Keep in mind that I was using a rifle with a 20″ barrel and a 1:16″ rifling twist. If you shoot these same types of .22 Magnum ammo in a firearm with a shorter barrel or a different rifling twist, you’ll likely get different results than what I got here.
Below is a brief summary of how each different type of .22 Magnum ammo performed for me.
The Hornady ammunition was right at the top of the pile from an overall performance standpoint. With an average group size of .9″ at 50 yards, the Critical Defense ammunition was the most accurate type of ammo of the four I shot. Since it had the heaviest bullets, it also had the lowest average velocity of the group at 1,620 feet per second. However, it also was pretty darn consistent with an extreme spread of only 69 feet per second and a standard deviation of 30.

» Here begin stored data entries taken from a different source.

{"formula": "GdCuO3", "sg": "R-3c", "xc": "DFT (r2SCAN)", "mean Bader basin volume (Gd) [Å³]": 14.0, "mean Bader basin volume (Cu) [Å³]": 7.1, "mean Bader basin volume (O) [Å³]": 11.0}
{"formula": "CaMnAl9", "sg": "P63/mmc", "xc": "DFT (r2SCAN)", "mean Bader basin volume (Ca) [Å³]": 15.1, "mean Bader basin volume (Mn) [Å³]": 30.9, "mean Bader basin volume (Al) [Å³]": 16.7}
{"formula": "Ba8SrPt4", "sg": "C2/m", "xc": "DFT (r2SCAN)", "mean Bader basin volume (Ba) [Å³]": 39.5, "mean Bader basin volume (Sr) [Å³]": 98.2, "mean Bader basin volume (Pt) [Å³]": 45.6}
{"formula": "La2Fe2Ge2C", "sg": "C2/m", "xc": "DFT (r2SCAN)", "mean Bader basin volume (La) [Å³]": 21.9, "mean Bader basin volume (Fe) [Å³]": 13.8, "mean Bader basin volume (Ge) [Å³]": 23.9, "mean Bader basin volume (C) [Å³]": 14.2}
{"formula": "AgZn2In2", "sg": "C2/c", "xc": "DFT (r2SCAN)", "mean Bader basin volume (Ag) [Å³]": 20.1, "mean Bader basin volume (Zn) [Å³]": 17.4, "mean Bader basin volume (In) [Å³]": 23.1}
{"formula": "ScZn2In", "sg": "Amm2", "xc": "DFT (r2SCAN)", "mean Bader basin volume (Sc) [Å³]": 12.2, "mean Bader basin volume (Zn) [Å³]": 18.6, "mean Bader basin volume (In) [Å³]": 24.2}
{"formula": "Cu2CoGeSe4", "sg": "Pmn21", "xc": "DFT (r2SCAN)", "mean Bader basin volume (Cu) [Å³]": 15.0, "mean Bader basin volume (Co) [Å³]": 14.4, "mean Bader basin volume (Ge) [Å³]": 16.4, "mean Bader basin volume (Se) [Å³]": 27.5}
{"formula": "Nb6ZnSn", "sg": "Cmmm", "xc": "DFT (r2SCAN)", "mean Bader basin volume (Nb) [Å³]": 17.3, "mean Bader basin volume (Zn) [Å³]": 16.3, "mean Bader basin volume (Sn) [Å³]": 22.4}
{"formula": "C11H14N2O4", "sg": "P21", "xc": "r2SCAN+rVV10", "mean Bader basin volume (C) [Å³]": 9.2, "mean Bader basin volume (H) [Å³]": 4.9, "mean Bader basin volume (O) [Å³]": 17.0, "mean Bader basin volume (N) [Å³]": 13.0}
{"formula": "Eu3Pd4P4", "sg": "Pmmm", "xc": "DFT (r2SCAN)", "mean Bader basin volume (Eu) [Å³]": 18.4, "mean Bader basin volume (Pd) [Å³]": 19.2, "mean Bader basin volume (P) [Å³]": 19.2}
{"formula": "CaAlGe", "sg": "P63/mmc", "xc": "DFT (r2SCAN)", "mean Bader basin volume (Ca) [Å³]": 14.6, "mean Bader basin volume (Al) [Å³]": 14.6, "mean Bader basin volume (Ge) [Å³]": 38.2}
{"formula": "Mo6O11", "sg": "P-1", "xc": "r2SCAN+U", "mean Bader basin volume (Mo) [Å³]": 11.3, "mean Bader basin volume (O) [Å³]": 12.1}
{"formula": "La3Ni4Sn2", "sg": "C2/m", "xc": "DFT (r2SCAN)", "mean Bader basin volume (La) [Å³]": 23.4, "mean Bader basin volume (Ni) [Å³]": 17.5, "mean Bader basin volume (Sn) [Å³]": 26.6}
{"formula": "Y2IrPtIn4", "sg": "Amm2", "xc": "DFT (r2SCAN)", "mean Bader basin volume (Y) [Å³]": 16.5, "mean Bader basin volume (Ir) [Å³]": 26.8, "mean Bader basin volume (Pt) [Å³]": 26.6, "mean Bader basin volume (In) [Å³]": 22.3}
{"formula": "Zr2Ti4Zn3C3", "sg": "C2/c", "xc": "DFT (r2SCAN)", "mean Bader basin volume (Zr) [Å³]": 15.1, "mean Bader basin volume (Ti) [Å³]": 9.8, "mean Bader basin volume (Zn) [Å³]": 20.7, "mean Bader basin volume (C) [Å³]": 13.2}
{"formula": "Rb2K2BeP2", "sg": "R-3m", "xc": "r2SCAN+rVV10", "mean Bader basin volume (Rb) [Å³]": 32.1, "mean Bader basin volume (K) [Å³]": 24.9, "mean Bader basin volume (Be) [Å³]": 4.2, "mean Bader basin volume (P) [Å³]": 54.8}
{"formula": "CaYIr", "sg": "F-43m", "xc": "DFT (r2SCAN)", "mean Bader basin volume (Ca) [Å³]": 14.7, "mean Bader basin volume (Y) [Å³]": 19.3, "mean Bader basin volume (Ir) [Å³]": 44.1}
{"formula": "Zr2Ti3Co2", "sg": "C2/m", "xc": "DFT (r2SCAN)", "mean Bader basin volume (Zr) [Å³]": 17.3, "mean Bader basin volume (Ti) [Å³]": 13.5, "mean Bader basin volume (Co) [Å³]": 20.8}
{"formula": "MgPt2Ge", "sg": "Cmcm", "xc": "DFT (r2SCAN)", "mean Bader basin volume (Mg) [Å³]": 5.5, "mean Bader basin volume (Pt) [Å³]": 22.6, "mean Bader basin volume (Ge) [Å³]": 13.8}
{"formula": "VTe2", "sg": "R-3m", "xc": "r2SCAN+rVV10", "mean Bader basin volume (V) [Å³]": 11.6, "mean Bader basin volume (Te) [Å³]": 33.3}
{"formula": "Sr2Ir3CuAs4", "sg": "P-4m2", "xc": "DFT (r2SCAN)", "mean Bader basin volume (Sr) [Å³]": 17.2, "mean Bader basin volume (Ir) [Å³]": 22.1, "mean Bader basin volume (Cu) [Å³]": 14.3, "mean Bader basin volume (As) [Å³]": 18.6}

While the Hornady ammo was slightly more accurate, I still got an average group size of .91″ using the Armscor ammo, which isn’t much of a difference at all. Since it fired a slightly lighter bullet, the average velocity was a little higher at 1,784 feet per second. However, the velocities I obtained with this ammo weren’t extremely consistent. I measured an extreme spread of 131 feet per second and a standard deviation of 41. That being said, it didn’t seem to impact the overall accuracy of the ammunition that much. Maybe my rifle just really liked that type of .22 Magnum ammo.
The CCI ammunition was also pretty solid performer, though with an average group size of 1.2″ at 50 yards, it wasn’t quite as accurate as the Hornady or Armscor ammo. However, it wasn’t far behind them either. The average velocity of this ammo was 1,754 feet per second and it was neck and neck with the Hornady ammo as far as being consistent, with an extreme spread of 76 feet per second and a standard deviation of 22.

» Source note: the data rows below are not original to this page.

Calculated properties

When C49-TiSi$_{2}$(021)/Si(110) interface with C substituted for Si (1.19×10¹⁴ per cm²) is calculated with DFT-r2SCAN (remark: the contact is strongly strained; an idealized interface; this method failed its lab check), the energy difference ΔE for Si-site substitution in bulk-like Si, measured from the main interface site is 0.88 eV, the E(Si site, 5th atomic layer of Si) − E(main interface site) is 0.79 eV, the energy for Si-site substitution in the third atomic layer of Si with respect to the main interfacial site is 0.56 eV, the energy at the substitutional site in the second Si atomic layer relative to the main interface site is 0.00 eV, the energy difference ΔE for Si-site substitution in the first Si atomic layer, measured from the main interface site is 0.11 eV and the ΔE (interface interstitial minus main interface site) is 0.01 eV.
We ran dielectric-dependent PBE0 on amorphous Al$_{0.8}$Y$_{0.2}$O$_{1.5}$ in contact with Ge (remark: a learned potential made the glass; this method failed its lab check) and found that its calculated gate dielectric bandgap is 6.892 eV.
We ran r2SCAN+rVV10 with HSE06 band edges on a Ta$_{3}$S$_{2}$(010)/Mg$_{2}$NF(101) stack (remark: this method failed a lab check: a barrier's change between two metals on one substrate) and found that its n-SBH is 2.98 eV and its p-SBH is 0.69 eV.
We ran r2SCAN+rVV10 on Pt(111) deposited on Hf-terminated SrHfO$_{3}$(010) (orthorhombic perovskite type) and found that its interfacial distance is 2.18 Å.
When Mo(110) deposited on CaZrO$_{3}$(001) (orthorhombic perovskite type) is calculated with r2SCAN+rVV10 (remark: this method failed a lab check: a work of adhesion's change between two substrates), the ideal work of separation (W$_{sep}$) is 1.94 J/m², the interfacial work of adhesion (bounded above by 2γ of the metal) is 1.94 J/m² and the equilibrium contact angle is 115 °.
We ran r2SCAN with HSE06 band edges on the Sb$_{3}$Sr–amorphous HfSiO$_{4}$ interface (remark: a learned potential made the glass; doubtful) and found that its p-SBH is 4.938 eV.
When the junction between SrHf$_{x}$Sn$_{1-x}$O$_{3}$ (x = 0.5) and LaLuO$_{3}$ (substrate: LaLuO$_{3}$(001)) is calculated with a dielectric-dependent hybrid + SOC, the VBM of SrHf$_{0.5}$Sn$_{0.5}$O$_{3}$ relative to LaLuO$_{3}$ is -0.833 eV, the calculated energy gap of SrHf$_{0.5}$Sn$_{0.5}$O$_{3}$ is 6.242 eV and the calculated energy gap of LaLuO$_{3}$ is 6.562 eV.
When the junction between CdS$_{1-x}$Se$_{x}$ (x = 0.875) and Cd$_{0.0625}$Mg$_{0.9375}$Se$_{0.75}$Te$_{0.25}$ (substrate: CdS$_{0.125}$Se$_{0.875}$(001)) is calculated with HSE06 + SOC, the CBM of Cd$_{0.0625}$Mg$_{0.9375}$Se$_{0.75}$Te$_{0.25}$ relative to CdS$_{0.125}$Se$_{0.875}$ is 1.203 eV, the VBM of CdS$_{0.125}$Se$_{0.875}$ relative to Cd$_{0.0625}$Mg$_{0.9375}$Se$_{0.75}$Te$_{0.25}$ is 0.155 eV, the calculated energy gap of CdS$_{0.125}$Se$_{0.875}$ is 1.446 eV and the calculated energy gap of Cd$_{0.0625}$Mg$_{0.9375}$Se$_{0.75}$Te$_{0.25}$ is 2.804 eV.
We ran r2SCAN+rVV10 on Pm-3m VIr3(110) on I-42d CuInS2(110) and found that its minimum distance across the interface d$_{min}$ is 2.26 Å and its interface dipole potential step ΔV is -0.11 eV.
When Pnma LaBO3(101) on I23 Bi12SiO20(100) is calculated with r2SCAN+rVV10 with HSE06 band edges, the VBM of LaBO$_{3}$ relative to Bi$_{12}$SiO$_{20}$ is -0.72 eV.
When an a-SiO$_{2}$/largely crystalline HfO$_{2}$ stack with a dipole layer of 50% Ba/50% W oxide is calculated with DFT-r2SCAN (remark: a learned potential made the glass), the threshold-voltage change (ΔV$_{TH}$) is -0.804 V, the thickness increment Δt is 3.689 Å and the energy per cation relative to the crystalline oxide is -1.154 eV.
When the Ni$_{3}$Si(111)/SrHBr(001) interface is calculated with r2SCAN+rVV10, the minimum distance across the interface d$_{min}$ is 2.45 Å and the interface dipole potential step ΔV is 1.32 eV.
We ran HSE06 + SOC on Zn0.875Mg0.125Se/MgS on GaAs(001) and found that its CBM of MgS relative to Zn$_{0.875}$Mg$_{0.125}$Se is 0.553 eV, its VBM of Zn$_{0.875}$Mg$_{0.125}$Se relative to MgS is 1.563 eV, its calculated energy gap of Zn$_{0.875}$Mg$_{0.125}$Se is 2.418 eV and its calculated energy gap of MgS is 4.534 eV.
When interstitial F at the Er$_{3}$Si$_{5}$(0001)/Si(111) interface (1.3×10¹⁴ per cm²) is calculated with DFT-r2SCAN (remark: an idealized interface; this method failed its lab check), the ΔE (main interface site → interstitial site in Si interior) is 3.59 eV, the ΔE (interface interstitial minus main interface site) is 0.00 eV and the energy of an interstitial in bulk Er$_{3}$Si$_{5}$ relative to the main interface site is 1.04 eV.
We ran r2SCAN+rVV10 on the AlP(110)/SrIn$_{2}$O$_{4}$(001) interface and found that its separation work is 1.13 J/m², its minimum distance across the interface d$_{min}$ is 1.70 Å and its interface dipole potential step ΔV is 1.32 eV.
We ran r2SCAN+rVV10 on Y(0001) on KCl(001) (rock salt structure) (remark: this method failed a lab check: a work of adhesion's change between two substrates) and found that its ideal work of separation (W$_{sep}$) is 0.48 J/m², its interfacial work of adhesion (bounded above by 2γ of the metal) is 0.48 J/m² and its equilibrium contact angle is 127 °.
We ran r2SCAN+rVV10 on the Pt$_{2}$Si$_{3}$(0001)/MoSe$_{2}$(0001) interface (remark: this method failed a lab check: work of separation) and found that its separation work is 0.69 J/m².
When Al(111) deposited on BeO(11$\bar{2}$0) (wurtzite type) is calculated with r2SCAN+rVV10, the interfacial distance is 2.36 Å.
We ran HSE06 + SOC on the junction between Hg$_{0.25}$Mg$_{0.75}$S$_{0.75}$Te$_{0.25}$ and Zn$_{0.75}$Mg$_{0.25}$Se$_{0.9375}$Te$_{0.0625}$ (substrate: Zn$_{0.75}$Cd$_{0.25}$Se(001)) and found that its CBM of Zn$_{0.75}$Mg$_{0.25}$Se$_{0.9375}$Te$_{0.0625}$ relative to Hg$_{0.25}$Mg$_{0.75}$S$_{0.75}$Te$_{0.25}$ is 0.468 eV, its VBM of Hg$_{0.25}$Mg$_{0.75}$S$_{0.75}$Te$_{0.25}$ relative to Zn$_{0.75}$Mg$_{0.25}$Se$_{0.9375}$Te$_{0.0625}$ is -0.023 eV, its calculated energy gap of Hg$_{0.25}$Mg$_{0.75}$S$_{0.75}$Te$_{0.25}$ is 1.908 eV and its calculated energy gap of Zn$_{0.75}$Mg$_{0.25}$Se$_{0.9375}$Te$_{0.0625}$ is 2.353 eV.
When the AlN(0001)/TiNi$_{2}$Ga interface is calculated with DFT-r2SCAN, the interfacial energy per unit area (γ$_{int}$) is 2.11 J/m².
When Ir(001) on MgTiO3(0001) (ilmenite structure) is calculated with r2SCAN+rVV10 with HSE06 band edges, the n-SBH is 2.84 eV.
We ran a dielectric-dependent hybrid + SOC on the junction between PbZr$_{x}$Ti$_{1-x}$O$_{3}$ (x = 0.75) and KTa$_{x}$Sb$_{1-x}$O$_{3}$ (x = 0.25) (substrate: PbZr$_{0.75}$Ti$_{0.25}$O$_{3}$(001)) (remark: this method failed a lab check: barrier for electrons) and found that its CBM of KTa$_{0.25}$Sb$_{0.75}$O$_{3}$ relative to PbZr$_{0.75}$Ti$_{0.25}$O$_{3}$ is -2.222 eV.
When P21/c ZrO2(11-1) on Pn-3m SiC2N4(100) is calculated with r2SCAN+rVV10 with HSE06 band edges, the VBM of ZrO$_{2}$ relative to SiC$_{2}$N$_{4}$ is 0.02 eV and the CBM of ZrO$_{2}$ relative to SiC$_{2}$N$_{4}$ is -0.34 eV.
When the AlN(0001)/V$_{3}$Si interface is calculated with DFT-r2SCAN, the interfacial energy per unit area (γ$_{int}$) is 1.52 J/m².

Though the Hornady, Armscor, and CCI were all very similar in their performance, the Federal ammunition was clearly the outlier in the group. My average group size was 2.1″ at 50 yards, which is over twice the size of the Hornady and Armscor groups. Not surprisingly, the 30gr bullets were the fastest of the group with an average velocity of 2,103. It also had the least consistent velocities of the four different brands with an extreme spread of 180 feet per second and a standard deviation of 54.

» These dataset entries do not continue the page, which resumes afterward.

Computed values

When Vac$_{N}$ in δ-TiN is calculated with PBEsol (remark: not checked against measurements), the isotropic elastic dipole (positive for lattice expansion) is -0.6 eV.

When Pt on In's site in bixbyite In2O3 (space group Ia-3) (in its lowest form at each charge) is calculated with r²SCAN (remark: not checked against measurements), the one third of the trace of the isotropic elastic dipole tensor, Tr(P)/3, in the +1 charge state with the Fermi energy at the valence-band edge (positive if the defect expands the lattice) is -5.3 eV.

We ran HSE06 on Co on Mg's site in MgO (space group Fm-3m) (in its lowest form at each charge) (remark: the spin is unsure; not checked against measurements) and found that its one third of the trace of the isotropic elastic dipole tensor, Tr(P)/3, in the +1 charge state with the Fermi energy at the valence-band edge (positive if the defect expands the lattice) is -3.9 eV.

When Pt$_{Ti}$ in cubic TiC is calculated with PBEsol (remark: not checked against measurements), the isotropic elastic dipole (positive for lattice expansion) is 1.9 eV.

We ran HSE06 on Al$_{i}$ in Si-I (most favourable atomic arrangement for each defect charge) and found that its one third of the trace of the isotropic elastic dipole tensor, Tr(P)/3, in the +2 charge state with the Fermi energy at the valence-band edge (positive if the defect expands the lattice) is 7.6 eV.

When Ge$_{Co}$ in fluorite-type CoSi$_{2}$ (space group Fm-3m, No. 225) is calculated with PBEsol (remark: not checked against measurements), the isotropic elastic dipole (positive for lattice expansion) is 13.0 eV.

We ran DD-r²SCAN on C$_{As}$ in zinc-blende GaAs (most favourable atomic arrangement for each defect charge) and found that its one third of the trace of the isotropic elastic dipole tensor, Tr(P)/3, in the -1 charge state with the Fermi energy at the valence-band edge (positive if the defect expands the lattice) is -12.7 eV.

When Mo$_{Si}$ in 3C-SiC (most favourable atomic arrangement for each defect charge) is calculated with r²SCAN (remark: not checked against measurements), the one third of the trace of the isotropic elastic dipole tensor, Tr(P)/3, in the +2 charge state with the Fermi energy at the valence-band edge (positive if the defect expands the lattice) is 7.6 eV.

When Hf$_{W}$ in W (space group Im-3m, No. 229) is calculated with RPBE (remark: the same calculation in PBEsol missed its lab check), the isotropic elastic dipole (positive for lattice expansion) is 7.1 eV.

We ran r²SCAN on Ge on Al's site in zinc-blende AlAs (space group F-43m) (in its lowest form at each charge) (remark: not checked against measurements) and found that its isotropic elastic dipole in charge state 0 (positive for lattice expansion) is 2.4 eV.

When Y$_{Al}$ in B2 NiAl (space group Pm-3m, No. 221) is calculated with RPBE (remark: not checked against measurements), the isotropic elastic dipole (positive for lattice expansion) is 14.5 eV.

When Pd$_{Ni}$ in fluorite-type NiSi$_{2}$ is calculated with RPBE (remark: not checked against measurements), the isotropic elastic dipole (positive for lattice expansion) is 7.7 eV.

When Y$_{Au}$ in face-centered cubic Au is calculated with RPBE (remark: the same calculation in PBEsol missed its lab check), the isotropic elastic dipole (positive for lattice expansion) is 6.7 eV.

When Ag$_{Si}$ in zinc-blende SiGe (ordered alloy, lowest-energy configuration for each charge state) is calculated with r²SCAN (remark: the spin is unsure; not checked against measurements), the isotropic elastic dipole in charge state 0 (positive for lattice expansion) is 3.7 eV.

When interstitial Na in zinc-blende InP (space group F-43m) (in the lowest form on its migration path) is calculated with PBEsol (remark: the same calculation in r2SCAN missed its lab check), the one third of the trace of the isotropic elastic dipole tensor, Tr(P)/3, in the +1 charge state with the Fermi energy at the valence-band edge (positive if the defect expands the lattice) is 7.1 eV.

When interstitial H in Ag (space group Fm-3m) (in the lowest form on its migration path) is calculated with PBEsol (remark: a rival form or path lies close; this method missed its lab check), the isotropic elastic dipole (positive for lattice expansion) is 2.1 eV.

Also of note was the fact that, even with the rear sight all the way down, the Federal ammo was still hitting about 2″ high at 50 yards. This, along with the poor accuracy of the round, indicates to me that it is not a great choice for use in this particular rifle. You might get different results by using it in a different rifle or pistol, but I would not recommend using it in a Henry Small Game Rifle.
Overall, I was pretty happy with the performance of the Hornady, Armscor and CCI .22 Magnum ammo. All three were relatively accurate, consistent, reliable, and shot to approximately the same point of impact at 50 yards. Though the Federal ammunition did not perform very well in my rifle, that doesn’t necessarily mean it is bad quality ammunition and it may very well do much better in a different firearm. Just make sure you try it out at the range to see how it performs in your firearm before you take it hunting or trust your life with it.
At this point, I’m probably going to use the 45gr Hornady Critical Defense ammo as my primary hunting ammunition this fall with the Armscor ammo as a back-up. Of the four types of .22 Magnum ammo I’ve shot through my rifle, the Hornady gave me the best balance of accuracy and consistency out of the group. However, the Armscor ammo wasn’t far behind, so I’ll probably try them both out on some small game later this year. At this point I can’t comment about the terminal performance of these different types of ammo, but I will as soon as I get a chance to see how they do in the field.